Slow read performance on hypertable

Ivan · November 27, 2023, 10:15am

In brief:
SELECT queries on different chunks are slow

TimescaleDB version: TimescaleDB 2.12.2 on 2023-10-20
PostgreSQL version: postgresql-15
Other software:
OS: linux
Platform: aws ec2 i4i.4xlarge, disk gp3, iops=16000, throuput=1000 MB/s
Install method:Deb
Environment: Test

Hello,

I’m testing performance on a self-managed instance of timescaleDB on a pretty powerfull machine (aws ec2 i4i.4xlarge, disk gp3, iops=16000, throuput=1000 MB/s).

I had network problem and connection reset by timescale cloud, so now I’m running my EC2 with client and server on the same machine.

My test consists of loading a big dataset manualy and then SELECT some datas to measure the performance.

There is 300 devices (devices are boats, their identifier is imo number), having 300 metrics each, produced each minute. Retention 6 months.

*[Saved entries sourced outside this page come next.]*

{"compound": "Ta2MoCd", "space_group": "Fm-3m, no. 225", "method": "r2SCAN", "volume [Å^3/atom]": 17.7}
{"compound": "LiRhPtBi", "space_group": "F-43m, no. 216", "system": "on the lattice of LiRhCuBi", "method": "PBEsol", "average nearest-neighbour interatomic distance [Å]": 2.738, "average nearest-neighbor distance at the 8-coordinate Pt site [Å]": 2.738}
{"compound": "Ta2Nb3N5", "space_group": "C2/m, no. 12", "method": "SevenNet-l3i5 (machine-learned potential)", "volume [Å^3/atom]": 11.0}
{"compound": "Cr3Se4", "space_group": "C2/m, no. 12", "system": "on the lattice of Ni3Se4", "method": "r2SCAN", "near-Fermi-level density of states (DOS, window half-width ≈ 0.2 eV) [states/eV per atom]": 0.312, "spin polarisation in the vicinity of the Fermi level [%]": 76.64, "largest local magnetic moment (spin contribution) [Bohr magnetons]": 2.957}
{"compound": "Li3Fe3NbO8", "space_group": "R-3m", "system": "+0.75% uniaxial strain along [0001]", "method": "PBE", "mean strain normal to the load axis [%]": -0.089}
{"compound": "Sr2HfSnO6", "space_group": "Fm-3m, no. 225", "method": "SevenNet-0 (machine-learned potential)", "volume [Å^3/atom]": 14.0}
{"compound": "WTi3O8", "space_group": "C2/m", "system": "+2% biaxial strain in the (001) plane", "method": "LDA", "remark": "doubtful", "E(ε) − E(0) [meV/atom]": 7.219, "mean in-plane stress (negative in compression) [GPa]": 5.764}
{"compound": "InGaSc2N4", "space_group": "R3m, no. 160", "system": "+3% biaxial strain in the (0001) plane, other dimensions held", "method": "PBE", "average nearest-neighbour interatomic distance [Å]": 2.102, "shortest Ga–X distance (X in the first shell) [Å]": 1.969, "longest Ga bond length in the first coordination shell [Å]": 2.132}
{"compound": "NiCuAl5", "space_group": "R3m", "method": "PBEsol", "enthalpy of formation [eV/atom]": -0.16}
{"compound": "Ag4CuNiIn2", "space_group": "Pmm2", "method": "MACE-MPA-0 (machine-learned potential)", "minimum optical phonon frequency ω_min at the Γ point (imaginary modes negative) [cm-1]": 48.74}
{"compound": "cubic K2SnBr6", "space_group": "Fm-3m", "system": "+1.6% biaxial strain in the (001) plane", "method": "PBE0@PBE", "calculated Eg [eV]": 2.99}
{"compound": "CrWSb2", "space_group": "P-3m1", "method": "PBEsol", "magnetic moment per atom [Bohr magnetons per atom]": 0.93}
{"compound": "TiTa", "space_group": "Pm-3m", "method": "rev-vdW-DF2", "calculated Eg [eV]": 0.00}
{"compound": "BST50", "space_group": "Fm-3m, no. 225", "system": "+0.75% uniaxial strain along [111]", "method": "PBEsol", "remark": "doubtful", "directional harmonic mean hole mass ⟨1/mh*⟩⁻¹ [mₑ]": 1.131}
{"compound": "zinc-blende gallium arsenide", "method": "PBE+D3(BJ)", "volume [Å^3/atom]": 22.9, "experimental value": "volume 22.59 Å³/atom (diffraction)"}
{"compound": "half-Heusler ZrPtSn", "method": "LDA", "calculated minimum direct band gap [eV]": 1.572}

DFT results

ordered CoGe0.4Si0.6 [P4/mmm], +1% (001) biaxial strain
functional: PBE
density of states within about 0.2 eV of the Fermi level: 0.630 states/eV per atom
spin polarisation near the Fermi level: -33.66 %
largest spin moment on one atom: 0.670 μB
energy relative to the unstrained cell: 1.590 meV/atom
mean in-plane stress, positive in tension: 1.969 GPa

ordered GaP0.5Sb0.5 [P3m1], with the lattice vectors of In2PSb
functional: HSE06
calculated band gap: 0.0 eV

I choose a narrow layout (ts, imo, key, value) there are ~23.7E9 in this single table. (partition by ts, chunk of 7days)

CREATE TABLE raw (
  ts TIMESTAMPTZ NOT NULL,
  imo INT NOT NULL,
  key TEXT NOT NULL,
  value REAL NOT NULL --NULL?
);

SELECT create_hypertable('raw', 'ts', chunk_time_interval => INTERVAL '7 days');
-- partitioning disabled: only with low cardinality and multi-node architecture

Read access with an expected response time P99.9 =< 2sec:

Typical: 1 week, 14 metrics, 1 minute time-base => ~140K points
Worst case: time periode: 2 months, 21 metrics, 1 minute time-base => ~1.85M points

I’ve tried to use compressed chunk or not, but the performance are slow! (select, on cold start, on different chunks are slow):

select ts, key, value from raw
where
imo ='57' and
key = '22' and
ts >= '2023-02-01T00:00:00' and
ts < '2023-03-01T00:00:00'
order by ts;
--40320 rows: 29s (if compressed: 25s). response time linear by time range

Do you think this is an expected performance?

Can you suggest any improvement in term of modeling, query, chunking, access pattern?

Thank you

jonatasdp · December 4, 2023, 12:27pm

reset by timescale cloud

You mentioned you’re on premise. Timescale cloud does not refer to timescale cloud product right?

Probably add indices by imo and key + time will make it really fast.

Learn more here: How to use composite indexes to speed up time-series queries

Also, check indexing data section.

Please, consider adopting some continuous aggregates for the most frequent queries if it’s possible. They can save you a lot of scans on reading.

If the performance does not improve, take a deep look on explain analyze <your query> and try to bring the output here or use some external tool to analyze the data.

Ivan · December 7, 2023, 8:11am

Hello,

I had network problem and connection reset by timescale cloud, so now I’m running my EC2 with client and server on the same machine.

→ Yes, I 've tested timescale cloud offer, and as I encounter network / performance problem, I’m running now timescale self-managed on my aws tenant.

Probably add indices by imo and key + time will make it really fast.

→ you mean indexes? Yes I’ve already did it:

CREATE INDEX ON raw(imo, key, ts DESC) WITH (timescaledb.transaction_per_chunk);

Please, consider adopting some continuous aggregates

→ I don’t want to aggreate these data

Here the explains:

https://explain.depesz.com/s/2vx3
https://explain.depesz.com/s/JFBs#html

My understanding is that timescale uncompress every chunks sequentially.

Thank you

jonatasdp · December 11, 2023, 4:49pm

Got it! Thanks for the report Ivan. I see imo is an integer and you did a query using text. Note that the query plan is type casting your field to text to match it.

Can you try to parse it to int in the query before send it. Maybe it’s decompressing the chunk because of the typecast.